The Patroni database monitor usually relies on the kubernetes service to communicate with the Kubernetes API. The following parameter causes Patroni to resolve the list of API nodes behind the service and connect directly to them reducing the chance of timeout or failure when performing API calls.

  1. (ncn-mw#) Update the postgres-nodes-pod-env ConfigMap.

    kubectl -n services patch cm postgres-nodes-pod-env -p '{"data":{"PATRONI_KUBERNETES_BYPASS_API_SERVICE":"true"}}'
    

This workaround will cause the cray-postgres-operator to perform a rolling restart of all the PostgreSQL clusters to apply the parameter.

Restart affected services

If the workaround was not previously applied then it will be necessary to restart affected services in order to force them to connect to the correct instance of the database.

Spire

  1. (ncn-mw#) Restart the Postgres connection pool.

    • If the spire-server has the errors, restart the spire-postgres-pooler deployment.

      kubectl -n spire rollout restart deployment spire-postgres-pooler
      
    • If the cray-spire-server has the errors, restart the cray-spire-postgres-pooler deployment.

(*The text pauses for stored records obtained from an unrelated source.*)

rhombohedral Ta₃V₈W (No. 160) (+2.4% biaxial strain in the (0001) plane, other dimensions held) was studied in GGA-PBE, where its density of states within about 0.4 eV of the Fermi level equals 0.873 states/eV per atom, its energy relative to the unstrained cell equals 22.23 meV/atom and its mean in-plane stress, positive in tension equals 9.714 GPa.
C5Si (P3m1) (-0.75% biaxial strain in the (0001) plane) was studied in non-SCC DFTB+LJ (tight binding), where its mean electron effective mass equals 0.57 electron masses.
Within GGA-PBEsol, cubic HfCoSi (No. 216) is found to have a volume of 15.6 Å³ per atom.
Within PBE+D4, orthorhombic ordered Na₀.₅Li₀.₅C (No. 44) (+2% biaxial strain in the (010) plane) is found to have a mean electron effective mass of 1.13 electron masses.
tetragonal HfSi₅N₈ (No. 82) (on the lattice of HfGe5N8) was studied in r²SCAN, where its theoretical band gap equals 2.86 eV.
orthorhombic HfSi (No. 63) was studied in PET-MAD-S 1.6 (machine-learned potential) (remark: doubtful: it relaxed to a cell whose proportions differ from the given one's by over 8%), where its volume equals 19.4 Å³ per atom. Measurements on HfSi (Pnma) find a volume of 16.97 Å³/atom (diffraction).
cubic Li₃Bi was studied in GLLB-SC, where its theoretical band gap equals 1.15 eV. When it is measured, the band gap is 0.7 eV (thermal gap).
RbSbO2 (C2/c) was studied in SevenNet-0 (machine-learned potential), where its volume equals 22.4 Å³ per atom.
monoclinic Ga₂AlPAs₂ (No. 6) (+2% biaxial strain in the (001) plane, other dimensions held) was studied in SevenNet-0 (machine-learned potential), where its energy relative to the unstrained cell equals 8.616 meV/atom and its mean in-plane stress, positive in tension equals 2.908 GPa.
Within LDA, CdZn5S3Se3 (Cm) (+3% biaxial strain in the (100) plane, other dimensions held) (remark: doubtful) is found to have an energy relative to the unstrained cell of 17.78 meV/atom.
Within r²SCAN, SrZn2N2 (P2/m) (+1.6% uniaxial strain along [100]) is found to have a density of states within about 0.2 eV of the Fermi level of 0.175 states/eV per atom, an energy relative to the unstrained cell of 1.054 meV/atom and a uniaxial stress, positive in tension of 1.515 GPa.
orthorhombic NbWO₄ (No. 65) was studied in PET-OMAD-S (machine-learned potential) (remark: without LO-TO splitting), where its highest zone-center phonon frequency equals 707 cm⁻¹.
cubic perovskite PbSnO3 (Pm-3m) (at 6 GPa) was studied in MS2 (remark: doubtful), where its hole mass (harmonic mean over directions) equals 1.394 m_e.
Within mBJ, CsNaO8I2 (R-3m) (remark: doubtful) is found to have a hole mass (harmonic mean over directions) of 6.512 m_e.
A two-dimensional crystal of MoO₃ (+1.5% biaxial strain in its plane) was studied in HSE06@PBE, where its theoretical band gap equals 3.49 eV.
Within EAM (force field), rhombohedral PtAu (No. 166) is found to have a volume of 17.1 Å³ per atom.
Within r²SCAN, TiTaO4 (Cmmm) (remark: doubtful: it includes the strain energy of another functional's geometry) is found to have a formation energy of -3.11 eV per atom.
Within LDA, TiO₂-II (-0.5% uniaxial strain along [001]) is found to have a mean electron effective mass of 1.93 electron masses. In experiments on unstrained TiO2 (anatase, I41/amd), the electron mass is 1 m_e (approximate).
Within GGA-PBEsol, monoclinic In₂GaNAs₂ (No. 8) is found to have a volume of 21.5 Å³ per atom.
Within GGA-PBE, Ca2MgPbGe2 (I-4) is found to have a volume of 28.9 Å³ per atom.
Within GGA-PBE, BaMnSb2 (I4/mmm) (+2.4% biaxial strain in the (001) plane, other dimensions held) (remark: not the ground state) is found to have a density of states within about 0.2 eV of the Fermi level of 0.729 states/eV per atom, a spin polarisation near the Fermi level of -22.50 %, a largest spin moment on one atom of 3.969 μB, an energy relative to the unstrained cell of 9.340 meV/atom and a mean in-plane stress, positive in tension of 1.887 GPa. Measurements on BaMnSb2 (I4/mmm) find an ordered moment of 3.95 μB (for Mn, at 4 K, by neutron diffraction, on a single crystal).
trigonal GeSi₂ (No. 164) (-3.6% biaxial strain in the (0001) plane) was studied in GFN1-xTB (tight binding), where its theoretical band gap equals 0.00 eV.
Within PBEsol+U, rhombohedral CdInAlO₄ (No. 160) is found to have a volume of 12.2 Å³ per atom.
InGa5Sb6 (R3) was studied in SevenNet-0 (machine-learned potential), where its volume equals 31.1 Å³ per atom.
Calculated properties

formula  space group  system  theory  remark  result
a-InGaZnO4  -  O atom (neighbours Ga at 1.81 Å (which has 4 O), Zn at 1.93 Å (5 O), Zn at 2.01 Å (3 O); 2.6 Å from the defect) at interstitial H (charge -1; as H on metal; nearest metals Zn at 1.6 Å, Zn at 1.8 Å, Ga at 2.6 Å, Zn at 2.7 Å and In at 3.2 Å)  HSE06 ΔSCF on r²SCAN geometries  not checked against measurements; a learned potential made the glass; usually not the lowest form at this charge; without the cell's charged background, about 0.2 eV higher per unit of positive charge  XPS chemical shift ΔEb of the O 1s level relative to its mean in the defect-free film -0.81 eV
clean Mo(110)  -  3-hexyne adsorbed, 1.12 nm² cell, gas at 10 Pa  transition-state theory on rev-vdW-DF2//r²SCAN+rVV10  this method missed its lab check on desorption  log10 of the equilibrium fractional coverage by the intact molecule at 250 °C, ignoring reactions 0.0
Cl-atom loss on electron ionization of gaseous WCl4(NH2) (products: WCl3(NH2)⁺ + Cl + 2 e⁻)  -  -  r²SCAN-D4//ωB97X-D3(BJ)  not checked against measurements  thermodynamic threshold (T = 0 K) 10.72 eV
Co(0001) surface reaction H* + ZnCl* → HCl* + Zn*  -  -  harmonic transition-state theory on rev-vdW-DF2  this method missed its lab check on barriers; probably too high; only an estimate, as no saddle converged  log10 of the forward rate coefficient in s⁻¹ per surface site at 200 °C, for unit coverages of the reactants -3.9; log10 of the forward rate coefficient in s⁻¹ per surface site at 300 °C, for unit coverages of the reactants -0.6; log10 of the forward rate coefficient in s⁻¹ per surface site at 400 °C, for unit coverages of the reactants 1.7; log10(k_rev/s⁻¹) at 300 °C, per site at unit coverages 11.3
GeH3-H oxidation at the Ge-H bond (oxidant: H2O2, solvent: water)  -  3 further explicit waters, etchant at 1 mol/L, one-step oxidation  DLPNO-CCSD(T)/CBS//B3LYP-D4 plus ωB97M-V/SMD solvation  this method missed its lab check; B3LYP-D4 and ωB97M-V disagree, so the saddle may be misplaced; ωB97M-V's barriers for Ge and SiGe are far above those from measured etch rates  Gibbs energy of activation at 25 °C taken as the largest increase from the reactants or any preceding minimum 139.3 kJ/mol; log10(k_Eyring/s⁻¹) per bond at 25 °C with 1 mol/L etchant -11.6
Cu (copper)  Fm-3m  adsorbed atomic N on the (111) surface, unreconstructed, with the A step (close-packed, with a square microfacet), on the vicinal (557) surface with terraces 12.4 Å wide, one N per 7.6 Å of step, with N in the terrace's middle, in an fcc hollow, bonded to 3 Cu of the terrace  PBEsol  converged only to about 0.04 eV  work-function shift Δφ with respect to the clean surface 0.21 eV
wurtzite aluminium nitride  -  substitutional Ge on the Al site adjacent to substitutional C on the N site, charge +1, Cs symmetry  HSE06 at r²SCAN's lattice  -  carbon–germanium bond distance in the defect center 1.886 Å
monoclinic zirconium oxide  -  substitutional As on the O site, charge +2, spin 1/2, on the O site with 3 Zr at a mean 2.09 Å, about C1 symmetry  r²SCAN on HSE06 geometries  this charge is never the stable one  total net spin on arsenic atoms 0.50 electrons; total net spin on oxygen atoms 0.33 electrons; total net spin on zirconium atoms 0.17 electrons
Cl-covered Si(001)-2×1, strained by +3.0% in its plane  -  reaction C (second layer) + Si (top layer) → C (top layer) + Si (second layer) (direct exchange between the top two layers; the two bonded atoms swap places directly, with no adatom or vacancy to help), 2.51 nm² cell  HSE06-D3(BJ)//r²SCAN+rVV10  not checked against measurements  activation energy 2.50 eV; reverse activation energy from an intermediate 1.33 eV
B atom transfer from adsorbed BBB to the Al-terminated Al3Ti(110) surface, leaving B2*  -  -  harmonic transition-state theory on optB88-vdW//rev-vdW-DF2  the same calculation in rev-vdW-DF2 missed its lab check on barriers; the surface itself rearranges; the saddle has no imaginary mode on a rigid slab  log10(kf/s⁻¹) at 200 °C -0.3; log10(kf/s⁻¹) at 300 °C 2.1; log10(kf/s⁻¹) at 400 °C 3.7; log10(k_rev/s⁻¹) at 300 °C, per site at unit coverages 8.2
gas-phase reaction SMe → S + Me  -  -  a collision-limit estimate on CCSD(T)//PBE0-D3(BJ)  not checked against measurements  upper-bound log10 k(p→∞) at 200 °C, with k in s⁻¹ -16.2; upper-bound log10 k(p→∞) at 300 °C, with k in s⁻¹ -10.5; upper-bound log10 k(p→∞) at 400 °C, with k in s⁻¹ -6.5
bond scission of adsorbed CH3OH that gives CH3O* and H* on platinum (111)  -  -  harmonic transition-state theory on rev-vdW-DF2  this method missed its lab check on barriers  log10(kf/s⁻¹) at 200 °C 5.3; log10(kf/s⁻¹) at 300 °C 6.4; log10(kf/s⁻¹) at 400 °C 7.3; log10(k_rev/s⁻¹) at 300 °C, per site at unit coverages 10.3; log10 of the reactive sticking coefficient at 300 °C -4.9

      kubectl -n spire rollout restart deployment cray-spire-postgres-pooler
      
  2. (ncn-mw#) Wait for the service to restart and check the logs to ensure that there are no more errors.

Other services

If other services are exhibiting this problem restart their database cluster.

The below example uses the cray-sls-postgres database cluster, refer to the output of kubectl get postgresql -A for all possible database clusters.

  1. (ncn-mw#) Restart the impacted Postgres database StatefulSet.

    kubectl -n services rollout restart statefulset cray-sls-postgres
    
  2. (ncn-mw#) Wait for the cluster to restart and check the logs to ensure that there are no more errors.